Here we have a whole new group of survivors to become acquainted with.  Eleven strong (including a newborn child they find along the way) this group adds a whole new dynamic to the unfolding story.  In fact, the book feels as though it’s segmented into three distinct storylines which are gradually converging.  You have Albus and his group, holed-up in their out-of-the-way inn along the sandy seafront, then there’s Lacey, Alex and Addison, trying their level best to survive, and finally you have Posy (or should I say Not-Posy) and his band of merciless followers.

It’s very much a cat and mouse story.  The stalker and the stalked.  There’s a constant feeling of motion behind the tale – pushing you forever onwards with an urgent momentum.  But that’s not where the real strength in the book comes from.  It’s undeniably with the characters.  Where
Defender (2017) had a relatively close-knit cast of characters behind it, ‘Hunted’ has instead opened out the playing field considerably.  Now we have large groups of individuals, trudging across the dusty landscape, searching and hunting as they go.  Within these groups, pretty much every character has their own part to play.  They all have their own characterisation, their own unique characteristics, and their own voice (so to speak).

Parallels between the
Defender (2017) and Stephen King’s classic post-apocalyptic novel ‘The Stand’ (1978) were drawn by many readers and reviewers alike.  I can’t deny there were a few similarities with certain aspects in the first book.  However, this second instalment draws far closer comparisons.  The drawing together of survivors to play out their individual roles for an almost unspoken task.  The converging of the groups.  The whole good versus evil behind it all.  The way in which this evil corrupts its ‘host’ and the misguided followers it manages to entrap in its obsessive hunt.  It’s all very, undeniably ‘The Stand’ (1978).

However, there’s far more motion turning the cogs of ‘Hunted’ than in King’s epic masterpiece.  The similarities are there, but the very essence behind this tale is inordinately different.  There’s absolutely no stationary ‘setting up for a new life’ within the tale.  No hint of a rebuilding.  Instead the story is one-hundred-percent focussed on the mission.  On the cat and mouse hunt.
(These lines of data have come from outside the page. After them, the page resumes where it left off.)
{"compound": "Ta2Zr3CN4", "space_group": "No. 38", "method": "revPBE", "density of states within about 0.2 eV of the Fermi level [states/eV per atom]": 0.457}
{"compound": "ScInGa2O6", "space_group": "No. 164", "method": "DFT-LDA", "remark": "doubtful: it includes the strain energy of another functional's geometry", "formation energy [eV per atom]": -2.48}
{"compound": "Pb2SnTiO6", "space_group": "No. 99", "method": "SevenNet-l3i5 (machine-learned potential)", "lowest optical phonon at the zone centre (negative if imaginary) [cm⁻¹]": 41.41}
{"compound": "CaPd2As2", "space_group": "I4/mmm", "system": "+1% biaxial strain in the (001) plane", "method": "SevenNet-l3i5 (machine-learned potential)", "lowest optical phonon at the zone centre (negative if imaginary) [cm⁻¹]": -26.43}
{"compound": "BaAl2SnO6", "space_group": "Imm2", "method": "SevenNet-0 (machine-learned potential)", "formation energy [eV per atom]": -2.40}
{"compound": "Hg5SSe3Te", "space_group": "No. 44", "method": "r²SCAN", "density [g/cm³]": 7.759, "mean distance to the nearest neighbour [Å]": 2.670, "lattice constant a [Å]": 4.408, "lattice constant b [Å]": 4.408, "lattice constant c [Å]": 30.83, "mean distance from the Hg site to its 4 nearest neighbours [Å]": 2.691}
{"compound": "MgZn4S3Se2", "space_group": "No. 160", "system": "+2.4% uniaxial strain parallel to [1-100]", "method": "AM05", "mean electron effective mass [electron masses]": 0.15}
{"compound": "CoPdNi2Si8", "space_group": "No. 8", "system": "external pressure of 6 GPa", "method": "WC", "density of states within about 0.4 eV of the Fermi level [states/eV per atom]": 0.200}
{"compound": "CdCo2O3", "space_group": "No. 119", "method": "MACE-MPA-0 (machine-learned potential)", "remark": "not the ground state", "shear modulus (Hill average) [GPa]": 24.87, "Young's modulus (Hill average) [GPa]": 69.81, "elastic constant C11 [GPa]": 176.3, "elastic constant C12 [GPa]": 72.60, "elastic constant C13 [GPa]": 109.1, "elastic constant C33 [GPa]": 150.8}
{"compound": "h-boron nitride", "space_group": "No. 194", "method": "GFN1-xTB (tight binding)", "volume [Å³ per atom]": 9.2, "experimental value": "volume 9.04 Å³/atom (diffraction)"}
{"compound": "FePtAs", "space_group": "P-62m", "system": "-3.6% biaxial strain in the (0001) plane", "method": "GGA-PBE", "net magnetic moment [μB per atom]": 0.87}
{"compound": "Rb2O6IBr", "space_group": "No. 8", "method": "GGA-PBEsol", "remark": "without LO-TO splitting", "highest zone-center phonon frequency [cm⁻¹]": 783}
{"compound": "Hf3SiSe8", "space_group": "C2/m", "method": "GGA-PBEsol", "mean distance from the Hf site to its 6 nearest neighbours [Å]": 2.636}
{"compound": "SnSb2Te4", "system": "atomically thin sheet", "method": "GGA-PBE", "electron affinity [eV]": 4.29}
{"compound": "Ge2SSe", "space_group": "No. 166", "system": "external pressure of 0.5 GPa", "method": "GW (G₀W₀@PBE)", "remark": "doubtful: the gap is so narrow that the bands may be crossed or inverted", "calculated band gap [eV]": 0.03, "experimental value": "Ge2SSe (alloy, Pnma) at ambient pressure: band gap 1.38 eV (polarised absorption and photoreflectance)"}
{"compound": "FeNiB", "space_group": "No. 69", "method": "GGA-PBE", "density [g/cm³]": 7.780, "mean distance to the nearest neighbour [Å]": 2.135, "lattice constant a [Å]": 4.208, "lattice constant b [Å]": 7.057, "lattice constant c [Å]": 7.207, "mean distance from the Ni site to its 15 nearest neighbours [Å]": 2.481}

Although the ‘Voices’ are explored and defined far more in this second instalment, there’s still a whole heap of uncovered mystery left within the very concept of the books.  This works entirely in the favour of the book, and in a larger part, the series as a whole.  It keeps you guessing.  Keeps you scratching around in the dusty dirt for further clues behind it all.  Don’t get me wrong, you do find a few dirt-encrusted nuggets along the way within this second book, but nothing that comes anywhere near providing a complete understanding of the Voices, their purpose, and a fuller picture of the plot at hand.
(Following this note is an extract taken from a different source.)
clean Pt(111), tricarbonyl(trimethylenemethane)ruthenium adsorbed on a full inhibitor layer of aniline (bound by aniline → aniline*; 1.8 per nm²), less one molecule per cell,, surface cell area 1.67 nm² by r2SCAN+rVV10 -> shortest distance from the molecule's Ru to the surface's Pt 2.57 angstrom, shortest distance from the molecule's C to the surface's Pt 1.99 angstrom, vertical distance of the precursor's Ru above the undisturbed layer's highest heavy atom -0.8 angstrom, net charge of the adsorbed molecule by Bader charge analysis -0.30 e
Computed values

[HSE06 hybrid DFT] HfZrN₂O (space group Cm, #8): computed energy gap = 2.90 eV
[DFT (PBEsol)] rock-salt ZnO (space group Fm-3m), (110) surface, 7.6 Å film: computed energy gap = 0.00 eV; vs lab value: bulk ZnO (adamantine, P63mc): band gap 3.3 eV (300 K)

But one thing’s for certain.  The book, together with the first instalment, possess a very real sense of epicness about them.  The plot feels as grandiose as the backdrop calls for.  It’s bleak and harsh and hard-going from the outset, and throughout the length of the book, this unrelenting brutality doesn’t subside for one second.  In fact, from start to finish the book’s ferociously paced and utterly uncompromising in its delivery.

There’s no denying that with this second instalment in the Voices series, Todd has brought a whole new level of grittiness to the table.  From the moment you pick up the book you’ll feel the scorching sun on your back and the blisters under your feet, as you follow in the footsteps of these three groups of survivors as they edge closer and closer.  It’s a harsh, unforgiving slog across a barren post-apocalyptic landscape, where violence is now the number one rule.

This is proper blood, sweat and tears post-apocalyptic fiction.  This is heartache and head-pounding endurance put to paper.  It exposes the cruel, unforgiving brutality of mankind as it’s brought to the surface within the pressure-cooker of unrestrained madness.  It’s another strong stride in a story that’ll grip you with the adrenaline-pumping momentum behind it.  This is turning into one hell of a story.  This is what it is to truly be hunted.

The novel runs for a total of 484 pages.